═════ Text excerpt
A combi is a small, privately owned van that follows a regular route and is used for inexpensive public transportation.
Michael: The last time we talked you said your sister was arrested. Have you talked to anybody since then?
Romeo: Yes. I talked to my mum, I talked to my brother, and I talked to my sister-in-law. Almost everybody I could get hold of. She’s still in jail; there’s not much help. The crackdown goes on and on. Even the teachers that are not in trouble are scared to go back to school. School opens in two weeks—the union for the teachers told them not to go back to school because it’s very dangerous. If the situation doesn’t change, they want the teachers to stay home because of how dangerous it is. We’ll see when the schools open.
My uncle is a colonel in the army and he’s not helping anybody. That’s the sad part. He’s in the regime that’s killing people—that’s done all these bad things to people—but he’s not doing anything to help us.
Michael: What about your brother?
Romeo: He’s just a businessman; they can’t do anything. It’s getting worse and worse every day. They just raided the office of the opposition party. The people in the rural areas were running to hide in Harare and there were no places for them to go. They were staying in their offices. The opposition vice president Thokozani Khupe managed to get them some food from a non-governmental organization, but they don’t have a place for them to stay. So now they raided those offices. They’ve nowhere to go. It’s back to square one.
Michael: Why did your sister get arrested?
Romeo: Because she was involved with the elections. The teachers work for the government, so when they have elections it’s the teachers doing the election process. Now they’re accusing the teachers of manipulating the election results for the opposition. She’s one of the people who have been picked up for that.
Michael: How did she get picked up? Do you know?
Romeo: I don’t know; I didn’t get all the details. I don’t know how she got picked up. They followed her…
Michael: Because school wasn’t in session when she got picked up…
Romeo: No. I think it started from the village. My sister moved close to my mom. So the school that we went to, that’s where my sister teaches.
Michael: Where you went as a child.
Romeo: Yes. That’s where everything started. That’s where the violence is, in the rural area. The information came from the rural area. Whoever or whatever they said, they followed her to find out where she lives.
Michael: Did she get arrested in your village?
Romeo: No, in the city.
Michael: In Bulawayo?
Romeo: Yes.
Michael: Did she get picked up in the street or in her house?
Romeo: She got picked up in her house. They just knocked on the door and took her away. So then my brother called me and told me what happened.
Michael: She’s married?
Romeo: She just got married a year ago.
Michael: Do they live together?
Romeo: Yes, but my sister teaches in the rural area…
Michael: He’s in the army. He was in another part of the country for a while. He’s in Bulawayo now?
Romeo: Yes, he’s doing some coursework for the government—an apprentice or something. But my sister has moved away from him, even further away. My sister gone to my mom, where we come from is far away from Bulawayo.
Michael: She stays with him on the weekends…
Romeo: He comes once in a while to the village too, but it’s expensive for them to be traveling. My sister was happy; she’s close to my mom. Even if they don’t get paid that much… Whatever they eat, they share, or they kill a goat and they give something to her, to take to school. It’s very convenient for her.
Michael: How’s your mom doing?
══════════
### What you need to do
List the three relatives whom Romeo, in the conversation between Michael and Romeo, names as people he talked to after Michael asks, "Have you talked to anybody since then?"
═════ Material shown
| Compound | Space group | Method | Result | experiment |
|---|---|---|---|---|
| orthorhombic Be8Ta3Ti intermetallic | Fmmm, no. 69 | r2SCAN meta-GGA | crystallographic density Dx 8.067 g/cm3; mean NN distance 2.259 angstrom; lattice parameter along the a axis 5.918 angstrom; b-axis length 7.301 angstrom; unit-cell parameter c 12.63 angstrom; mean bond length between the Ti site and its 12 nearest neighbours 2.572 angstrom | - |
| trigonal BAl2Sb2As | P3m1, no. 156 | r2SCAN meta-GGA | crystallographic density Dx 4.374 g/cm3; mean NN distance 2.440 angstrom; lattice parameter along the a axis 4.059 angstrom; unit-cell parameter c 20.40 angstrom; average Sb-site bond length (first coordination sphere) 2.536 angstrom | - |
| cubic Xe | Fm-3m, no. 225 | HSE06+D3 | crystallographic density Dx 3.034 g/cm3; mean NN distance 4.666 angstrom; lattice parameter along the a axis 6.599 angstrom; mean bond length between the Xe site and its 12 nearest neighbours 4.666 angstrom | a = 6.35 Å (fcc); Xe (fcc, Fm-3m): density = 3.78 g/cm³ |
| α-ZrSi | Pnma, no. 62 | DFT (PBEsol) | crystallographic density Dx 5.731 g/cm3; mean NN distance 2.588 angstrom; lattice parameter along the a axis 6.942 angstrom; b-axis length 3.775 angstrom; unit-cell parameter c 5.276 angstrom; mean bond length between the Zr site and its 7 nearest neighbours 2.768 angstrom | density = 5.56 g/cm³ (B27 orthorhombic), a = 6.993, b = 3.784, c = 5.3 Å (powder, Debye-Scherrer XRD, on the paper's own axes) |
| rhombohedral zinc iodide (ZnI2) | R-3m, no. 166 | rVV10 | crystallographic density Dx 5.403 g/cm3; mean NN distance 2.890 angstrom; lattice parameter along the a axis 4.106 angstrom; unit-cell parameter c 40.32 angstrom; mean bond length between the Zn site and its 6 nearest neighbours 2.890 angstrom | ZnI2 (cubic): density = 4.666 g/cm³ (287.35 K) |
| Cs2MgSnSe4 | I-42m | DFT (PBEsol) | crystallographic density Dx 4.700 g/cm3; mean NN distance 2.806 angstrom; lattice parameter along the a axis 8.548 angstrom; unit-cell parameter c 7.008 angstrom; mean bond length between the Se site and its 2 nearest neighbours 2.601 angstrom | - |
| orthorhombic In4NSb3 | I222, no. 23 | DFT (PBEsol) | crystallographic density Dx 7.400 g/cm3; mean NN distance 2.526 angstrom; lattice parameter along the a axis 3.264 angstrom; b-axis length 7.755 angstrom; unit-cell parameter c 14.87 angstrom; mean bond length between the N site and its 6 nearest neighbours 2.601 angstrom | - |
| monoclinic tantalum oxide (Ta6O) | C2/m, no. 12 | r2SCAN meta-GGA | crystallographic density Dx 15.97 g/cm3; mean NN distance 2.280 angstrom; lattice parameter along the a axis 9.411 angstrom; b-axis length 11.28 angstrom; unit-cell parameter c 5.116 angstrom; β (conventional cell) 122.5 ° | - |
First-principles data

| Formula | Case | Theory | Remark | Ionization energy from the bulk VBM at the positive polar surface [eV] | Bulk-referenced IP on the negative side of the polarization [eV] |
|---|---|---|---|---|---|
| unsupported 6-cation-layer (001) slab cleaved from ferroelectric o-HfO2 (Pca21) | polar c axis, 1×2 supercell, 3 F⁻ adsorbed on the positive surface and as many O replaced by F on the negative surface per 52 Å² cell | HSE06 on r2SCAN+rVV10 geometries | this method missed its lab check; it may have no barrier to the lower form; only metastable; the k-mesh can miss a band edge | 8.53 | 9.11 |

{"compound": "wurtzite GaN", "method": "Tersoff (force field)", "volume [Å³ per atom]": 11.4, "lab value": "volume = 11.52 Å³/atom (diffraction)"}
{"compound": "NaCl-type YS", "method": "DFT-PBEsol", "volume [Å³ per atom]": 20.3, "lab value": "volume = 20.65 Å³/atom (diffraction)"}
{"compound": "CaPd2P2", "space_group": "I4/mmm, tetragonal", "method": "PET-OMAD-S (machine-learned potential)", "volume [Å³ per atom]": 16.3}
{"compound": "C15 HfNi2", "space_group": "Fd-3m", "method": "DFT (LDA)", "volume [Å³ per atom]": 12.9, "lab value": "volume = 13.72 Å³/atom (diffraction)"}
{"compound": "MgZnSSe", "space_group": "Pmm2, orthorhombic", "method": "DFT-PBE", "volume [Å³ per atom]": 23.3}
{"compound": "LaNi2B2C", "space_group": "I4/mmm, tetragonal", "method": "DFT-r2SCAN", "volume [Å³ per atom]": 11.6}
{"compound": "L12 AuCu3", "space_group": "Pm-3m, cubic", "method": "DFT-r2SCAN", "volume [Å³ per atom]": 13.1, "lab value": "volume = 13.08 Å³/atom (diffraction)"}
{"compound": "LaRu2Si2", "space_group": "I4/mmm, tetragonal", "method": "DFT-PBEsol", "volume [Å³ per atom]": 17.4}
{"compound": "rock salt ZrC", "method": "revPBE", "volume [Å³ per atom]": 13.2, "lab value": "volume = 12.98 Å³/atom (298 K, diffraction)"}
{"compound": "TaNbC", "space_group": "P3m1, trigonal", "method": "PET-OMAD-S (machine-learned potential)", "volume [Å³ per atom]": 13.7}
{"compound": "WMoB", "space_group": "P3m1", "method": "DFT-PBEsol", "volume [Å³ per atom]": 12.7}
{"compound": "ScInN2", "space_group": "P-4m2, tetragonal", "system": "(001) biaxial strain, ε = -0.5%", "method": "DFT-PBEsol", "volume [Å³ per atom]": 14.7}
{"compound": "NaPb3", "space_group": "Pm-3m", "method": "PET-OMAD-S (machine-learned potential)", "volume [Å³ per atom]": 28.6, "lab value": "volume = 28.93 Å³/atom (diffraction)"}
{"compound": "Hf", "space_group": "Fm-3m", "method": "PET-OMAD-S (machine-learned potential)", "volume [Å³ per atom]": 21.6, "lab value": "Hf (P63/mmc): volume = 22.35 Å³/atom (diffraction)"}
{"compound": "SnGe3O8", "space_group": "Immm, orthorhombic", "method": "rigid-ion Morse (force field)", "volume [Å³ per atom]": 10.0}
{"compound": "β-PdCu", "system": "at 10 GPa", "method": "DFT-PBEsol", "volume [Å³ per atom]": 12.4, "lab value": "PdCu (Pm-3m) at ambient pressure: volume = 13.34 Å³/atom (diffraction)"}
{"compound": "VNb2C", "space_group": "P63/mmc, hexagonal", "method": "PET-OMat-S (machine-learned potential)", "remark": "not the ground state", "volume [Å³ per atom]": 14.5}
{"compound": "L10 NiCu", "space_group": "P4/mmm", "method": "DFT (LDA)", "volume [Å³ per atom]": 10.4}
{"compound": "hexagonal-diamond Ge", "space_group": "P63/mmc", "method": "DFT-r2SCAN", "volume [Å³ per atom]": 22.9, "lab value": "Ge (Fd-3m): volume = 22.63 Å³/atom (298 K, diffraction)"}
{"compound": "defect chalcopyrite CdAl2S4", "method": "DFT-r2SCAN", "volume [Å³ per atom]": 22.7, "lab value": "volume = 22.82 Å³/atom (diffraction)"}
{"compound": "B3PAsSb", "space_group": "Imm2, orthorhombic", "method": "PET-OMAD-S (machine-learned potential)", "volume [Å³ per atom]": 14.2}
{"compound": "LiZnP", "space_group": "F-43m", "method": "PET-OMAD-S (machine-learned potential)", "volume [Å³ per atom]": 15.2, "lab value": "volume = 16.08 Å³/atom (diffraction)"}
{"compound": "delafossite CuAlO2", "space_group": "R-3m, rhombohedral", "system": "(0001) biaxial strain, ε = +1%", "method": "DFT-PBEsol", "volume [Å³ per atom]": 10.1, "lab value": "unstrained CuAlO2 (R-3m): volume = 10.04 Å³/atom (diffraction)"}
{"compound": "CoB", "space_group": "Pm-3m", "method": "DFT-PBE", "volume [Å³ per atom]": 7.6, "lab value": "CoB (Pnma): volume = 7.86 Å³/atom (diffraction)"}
══════════
═════ Material shown
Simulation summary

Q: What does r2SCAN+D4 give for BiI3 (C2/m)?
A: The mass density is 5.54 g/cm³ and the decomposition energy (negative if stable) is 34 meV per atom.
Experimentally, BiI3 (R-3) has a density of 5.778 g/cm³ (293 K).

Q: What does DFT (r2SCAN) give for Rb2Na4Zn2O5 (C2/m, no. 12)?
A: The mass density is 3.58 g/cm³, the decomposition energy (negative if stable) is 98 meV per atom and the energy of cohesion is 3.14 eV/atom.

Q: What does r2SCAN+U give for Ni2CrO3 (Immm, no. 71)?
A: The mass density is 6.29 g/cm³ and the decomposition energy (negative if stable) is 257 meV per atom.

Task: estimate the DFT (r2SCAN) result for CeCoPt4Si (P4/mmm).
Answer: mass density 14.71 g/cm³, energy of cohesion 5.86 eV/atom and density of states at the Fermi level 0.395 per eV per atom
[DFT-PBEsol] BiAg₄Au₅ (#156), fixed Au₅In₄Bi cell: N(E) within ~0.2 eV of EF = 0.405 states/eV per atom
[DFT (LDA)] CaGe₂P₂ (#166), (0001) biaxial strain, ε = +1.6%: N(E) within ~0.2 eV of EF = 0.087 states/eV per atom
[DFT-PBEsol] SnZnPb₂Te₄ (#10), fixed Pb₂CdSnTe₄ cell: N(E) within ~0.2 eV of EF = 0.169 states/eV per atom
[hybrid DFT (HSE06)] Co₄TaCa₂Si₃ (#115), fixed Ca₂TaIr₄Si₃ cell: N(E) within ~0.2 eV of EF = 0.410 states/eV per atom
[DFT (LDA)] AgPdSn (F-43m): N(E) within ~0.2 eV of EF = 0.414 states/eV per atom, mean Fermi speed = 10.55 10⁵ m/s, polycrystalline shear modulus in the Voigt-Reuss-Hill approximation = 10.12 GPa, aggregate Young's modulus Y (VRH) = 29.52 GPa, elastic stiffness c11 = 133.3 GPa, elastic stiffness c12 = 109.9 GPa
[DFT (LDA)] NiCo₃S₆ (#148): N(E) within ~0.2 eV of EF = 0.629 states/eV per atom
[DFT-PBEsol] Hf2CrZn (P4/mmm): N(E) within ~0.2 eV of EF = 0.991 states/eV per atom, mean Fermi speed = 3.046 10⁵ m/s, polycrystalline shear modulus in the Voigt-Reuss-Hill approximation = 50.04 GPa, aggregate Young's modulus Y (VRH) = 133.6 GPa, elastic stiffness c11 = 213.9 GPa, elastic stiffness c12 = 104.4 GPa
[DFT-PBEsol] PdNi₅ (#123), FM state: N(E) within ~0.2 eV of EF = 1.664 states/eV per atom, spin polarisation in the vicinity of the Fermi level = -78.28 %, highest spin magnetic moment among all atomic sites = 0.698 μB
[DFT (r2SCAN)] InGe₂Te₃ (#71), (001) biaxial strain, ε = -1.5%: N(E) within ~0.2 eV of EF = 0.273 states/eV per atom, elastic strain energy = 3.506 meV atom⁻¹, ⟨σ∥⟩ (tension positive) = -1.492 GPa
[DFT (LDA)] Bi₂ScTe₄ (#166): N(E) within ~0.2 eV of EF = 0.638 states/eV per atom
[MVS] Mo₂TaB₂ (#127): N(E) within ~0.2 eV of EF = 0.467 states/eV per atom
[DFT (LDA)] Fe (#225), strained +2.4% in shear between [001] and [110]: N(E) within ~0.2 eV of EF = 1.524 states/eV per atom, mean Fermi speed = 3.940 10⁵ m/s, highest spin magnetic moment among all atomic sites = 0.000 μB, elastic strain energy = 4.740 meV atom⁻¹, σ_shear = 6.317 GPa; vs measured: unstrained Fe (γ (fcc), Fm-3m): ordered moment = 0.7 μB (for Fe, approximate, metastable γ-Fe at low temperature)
══════════
═════ Material shown
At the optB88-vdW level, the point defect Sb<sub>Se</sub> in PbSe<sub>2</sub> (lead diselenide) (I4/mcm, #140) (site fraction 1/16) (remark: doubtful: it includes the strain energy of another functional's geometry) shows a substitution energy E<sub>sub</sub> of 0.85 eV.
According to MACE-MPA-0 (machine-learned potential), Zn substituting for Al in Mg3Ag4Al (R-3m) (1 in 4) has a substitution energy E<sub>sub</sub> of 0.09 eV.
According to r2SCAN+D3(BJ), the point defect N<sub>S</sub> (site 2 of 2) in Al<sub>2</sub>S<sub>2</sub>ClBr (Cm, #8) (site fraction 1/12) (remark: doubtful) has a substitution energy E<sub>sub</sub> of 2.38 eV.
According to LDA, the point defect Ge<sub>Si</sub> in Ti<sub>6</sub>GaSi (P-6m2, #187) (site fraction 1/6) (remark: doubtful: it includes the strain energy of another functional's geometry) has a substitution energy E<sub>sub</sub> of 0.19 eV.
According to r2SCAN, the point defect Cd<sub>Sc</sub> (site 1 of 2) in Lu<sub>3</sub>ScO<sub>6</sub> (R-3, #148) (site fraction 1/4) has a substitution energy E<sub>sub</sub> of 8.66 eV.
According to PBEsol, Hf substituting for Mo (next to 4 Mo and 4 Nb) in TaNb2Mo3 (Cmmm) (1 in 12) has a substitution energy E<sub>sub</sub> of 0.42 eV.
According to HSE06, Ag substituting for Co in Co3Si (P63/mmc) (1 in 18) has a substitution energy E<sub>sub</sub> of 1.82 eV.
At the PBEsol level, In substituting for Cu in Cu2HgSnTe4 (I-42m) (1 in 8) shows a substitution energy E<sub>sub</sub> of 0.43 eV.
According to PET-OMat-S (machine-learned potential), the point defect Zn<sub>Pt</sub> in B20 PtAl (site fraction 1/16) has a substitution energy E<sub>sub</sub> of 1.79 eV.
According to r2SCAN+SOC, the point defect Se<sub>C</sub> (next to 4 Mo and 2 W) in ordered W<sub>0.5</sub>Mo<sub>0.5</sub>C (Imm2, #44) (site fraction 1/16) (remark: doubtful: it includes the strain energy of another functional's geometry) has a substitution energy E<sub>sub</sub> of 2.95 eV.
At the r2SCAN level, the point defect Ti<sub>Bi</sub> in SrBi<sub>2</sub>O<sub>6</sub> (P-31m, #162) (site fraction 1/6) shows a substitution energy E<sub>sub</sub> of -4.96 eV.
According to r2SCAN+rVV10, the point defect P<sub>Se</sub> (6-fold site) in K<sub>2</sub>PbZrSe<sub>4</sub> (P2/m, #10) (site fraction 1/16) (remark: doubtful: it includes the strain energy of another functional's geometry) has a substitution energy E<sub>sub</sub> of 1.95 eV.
══════════
### Result of this exercise
- His mum
- His brother
- His sister-in-law